Source text
The center was founded by Sara Brownell, associate professor in the School of Life Sciences and director of the center, and Kristen Parrish, associate professor in the School of Sustainable Engineering and the Built Environment and associate director of the center.
The two first met through a peer leadership program and quickly realized they were both interested in diversity, equity and inclusion in higher education. As women in male-dominated fields, Brownell and Parrish said they have both experienced what it’s like to be a minority but feel their experiences are only the tip of the iceberg when it comes to inclusion in higher education.
“In my case as a straight, white woman, being female is about the only identity where I'm a nonmajority within engineering,” Parrish said. “My own experience feeling like an ‘other’ or an ‘only’ would be amplified if I also had some intersectional identities that made it even harder. It’s my job and my duty to try to amplify other voices and recognize that we need to be more inclusive. I think it’s important to recognize the role that we as faculty, or more broadly speaking as institutions, have to meet students wherever they're at. We are the ones that need to take on responsibility for changing.”
After a year of planning and discussion, Brownell and Parrish launched the center as a way to extend the reach of the work they were already doing and become a national research hub. Initially the center was going to focus primarily on science, but after further conversation they realized the project could have a greater impact if it included disciplines within science, technology, engineering and mathematics (STEM).
“We all know it's often easy to get in our own little silos in our departments or units. We forget that there's this broader university and a bunch of folks doing similar and interesting things that could inform our own work,” Brownell said. “I think that is a great reason to have the Research for Inclusive STEM Education Center be across the university, rather than just science-focused. By bringing folks together we hope to foster dialogue and discussions that will elevate the quality of our undergraduate STEM education.”

What needs to be done
According to the article on the Research for Inclusive STEM Education Center, through what did Sara Brownell and Kristen Parrish first meet?

Data below

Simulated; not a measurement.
{"formula": "MgBe2P2", "space_group": "P-3m1", "property": "lattice thermal conductivity", "of": {"temperature_K": 300}, "method": {"name": "the phonons' Boltzmann equation with three-phonon, four-phonon and isotope scattering, and wave-like tunnelling between branches, on forces from r²SCAN", "program": "The DFT code, phono3py 4.13 and FourPhonon 1.3, with our own scripts for the force constants", "known_error": "In our test of r²SCAN near 300 K on 44 crystals that are bonded in three dimensions, it lay typically 13% above single crystals' measured values and 50% above polycrystals', and one in ten was off by a factor of 2."}, "notes": ["The conductivity is a mean over directions, for the perfect lattice as it is at 0 K, whether or not that survives to this temperature.", "The force constants were fitted to the forces in 114 randomly displaced supercells, with Born charges found by perturbation theory with r²SCAN.", "The strongest bonds set the cubic forces' share, which says little of a loosely held atom.", "The carriers' medians are weighted by the heat that each mode carries, and that of the free path needn't be the product of the other two. These medians follow whichever modes still carry the heat, so more scattering can raise them.", "Branches are counted from the lowest at each wavevector.", "The phonons' mesh has 2,601 wavevectors, and a listed mode's share of the heat is that of all its equivalent wavevectors together. The modes nearest Γ also stand for the longer waves that the mesh misses, so their shares, and those of the lowest frequencies, depend on the mesh.", "Tunnelling between branches is in the conductivity, and is left out of the shares of the heat and of the medians.", "The grains' walls are taken to scatter every phonon. The values by axis within one grain include tunnelling.", "The crystal is taken as perfectly ordered, and any mixing of its elements on one kind of site, as in a solid solution, would usually lower the conductivity, and greatly if their masses differ widely.", "Wavevectors q are in the reciprocal axes of the conventional cell."], "structure": {"cell": {"a": 3.645, "c": 6.203}, "sites": [["Mg", "1a", 0, 0, 0], ["Be", "2d", "1/3", "2/3", 0.3738], ["P", "2d", "1/3", "2/3", 0.7329]], "relaxed_in": "r²SCAN", "starting_structure": "a calculated one from the Materials Project"}, "values": {"conductivity_W_per_m_K": 13, "conductivity_by_axis_W_per_m_K": {"a": 15, "b": 15, "c": 11}, "isotopically_pure_conductivity_W_per_m_K": 14, "conductivity_in_100_nm_grains_W_per_m_K": 9.9, "conductivity_by_axis_within_one_100_nm_grain_W_per_m_K": {"a": 11, "b": 11, "c": 7.8}, "frequency_below_which_heat_is_carried_in_100_nm_grains_cm-1": {"50%": 163, "90%": 288}, "percent_of_heat_by_the_lowest_three_branches_in_100_nm_grains": 57, "lattice_thermal_diffusivity_mm2_per_s": 5.8, "isochoric_heat_capacity_MJ_per_m3_K": 2.32, "heat_carriers": {"median_free_path_nm": 18, "median_speed_km_per_s": 4.1, "median_lifetime_ps": 4.5, "percent_of_heat_capacity_that_carries_half_the_heat": 3.6}, "frequency_below_which_heat_is_carried_cm-1": {"50%": 142, "90%": 267}, "percent_of_heat_by_frequency_cm-1": {"0 to 50": 12, "50 to 100": 19, "100 to 150": 23, "150 to 200": 21, "200 to 250": 13, "250 to 300": 6, "300 to 350": 3, "over 350": 4}, "percent_of_heat_by_branch": {"1": 18, "2": 25, "3": 22, "4": 9, "5": 9, "6": 4, "7 to 15": 12}, "modes_that_carry_the_most_heat": [{"branch": 3, "at": "q = (1/17, 0, 0)", "equivalent_wavevectors": 6, "frequency_cm-1": 57, "speed_km_per_s": 9.0, "lifetime_ps": 26, "percent_of_heat": 3.8}, {"branch": 2, "at": "q = (1/17, 0, 1/9)", "equivalent_wavevectors": 6, "frequency_cm-1": 47, "speed_km_per_s": 5.4, "lifetime_ps": 68, "percent_of_heat": 3.1}, {"branch": 2, "at": "q = (1/17, 0, 0)", "equivalent_wavevectors": 6, "frequency_cm-1": 35, "speed_km_per_s": 5.4, "lifetime_ps": 49, "percent_of_heat": 2.6}, {"branch": 1, "at": "q = (1/17, 0, 1/9)", "equivalent_wavevectors": 6, "frequency_cm-1": 42, "speed_km_per_s": 4.9, "lifetime_ps": 55, "percent_of_heat": 2.0}, {"branch": 2, "at": "q = (0, 1/17, 1/9)", "equivalent_wavevectors": 6, "frequency_cm-1": 48, "speed_km_per_s": 5.4, "lifetime_ps": 42, "percent_of_heat": 1.9}, {"branch": 3, "at": "q = (0, 0, 1/9)", "equivalent_wavevectors": 2, "frequency_cm-1": 52, "speed_km_per_s": 8.7, "lifetime_ps": 34, "percent_of_heat": 1.6}, {"branch": 3, "at": "q = (0, 1/17, 1/9)", "equivalent_wavevectors": 6, "frequency_cm-1": 70, "speed_km_per_s": 7.9, "lifetime_ps": 12, "percent_of_heat": 1.2}, {"branch": 3, "at": "q = (1/17, 1/17, 0)", "equivalent_wavevectors": 6, "frequency_cm-1": 96, "speed_km_per_s": 8.4, "lifetime_ps": 11, "percent_of_heat": 1.1}], "heat_capacity_weighted_anharmonic_linewidth_percent_of_frequency": 1.1, "cubic_forces_at_classical_thermal_displacements_percent_of_harmonic": 20, "four_phonon_percent_of_heat_carrying_phonons_scattering": 11, "tunnelling_percent_of_conductivity": 1}, "ground_state": {"method": "r²SCAN", "program": "dft", "energy_above_hull_meV_per_atom": 0, "magnetic_order": "none"}, "notes_on_the_results": {"notes": ["The conductivity would be 15% higher without four-phonon scattering, and 1% lower in the relaxation-time approximation.", "Our own correction for the longest sound waves, which phono3py's mesh samples poorly, gives 8% of the conductivity.", "By the fitted force constants, the lowest optical mode at Γ is 171 cm⁻¹, moving the atoms mostly perpendicular to c, with 81% of its kinetic energy on P and 19% on Be; and the lowest mode of the waves that double the cell, at A, is 96 cm⁻¹, moving the atoms mostly perpendicular to c, with 47% of its kinetic energy on Mg and 43% on P. A mode can be low because its atoms are heavy, so these shares needn't show which atom is held most loosely.", "A separate calculation of its harmonic spectrum, by frozen waves, found no imaginary mode at its own wavevectors.", "The remaining notes are on the crystal's structure and ground state.", "At its size, the gap in r²SCAN is typically 20 to 40% too narrow, by our tests, and can be under half the real one."]}, "run_times": {"this_property": ["Drawing of randomly displaced supercells: 1 s on 4 vCPUs (AMD EPYC).", "r²SCAN single point, 114 runs: from 6 s (20 atoms, 20 k-points) to 14 s (30 atoms, 18 k-points) on 4 vCPUs (AMD EPYC), summing to 18 min.", "r²SCAN single point, 4 runs (30 atoms): from 8 s (36 k-points) to 10 s (48 k-points) on 16 vCPUs (AMD EPYC), summing to 35 s.", "r²SCAN DFPT permittivity and Born charges with their ground state (5 atoms, 196 k-points, 405-point k-mesh for the density and further k-points of its own for the field's response): 23 s on 4 vCPUs (AMD EPYC).", "phono3py and FourPhonon, phonon Boltzmann transport with three-phonon scattering and randomly sampled four-phonon processes, after a fit of force constants to given forces (5 atoms, 2,601 three-phonon q-points): 3.0 min on 16 vCPUs (AMD EPYC).", "Together these used 2.2 vCPU-hours."]}}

Answer for the task
They first met through a peer leadership program.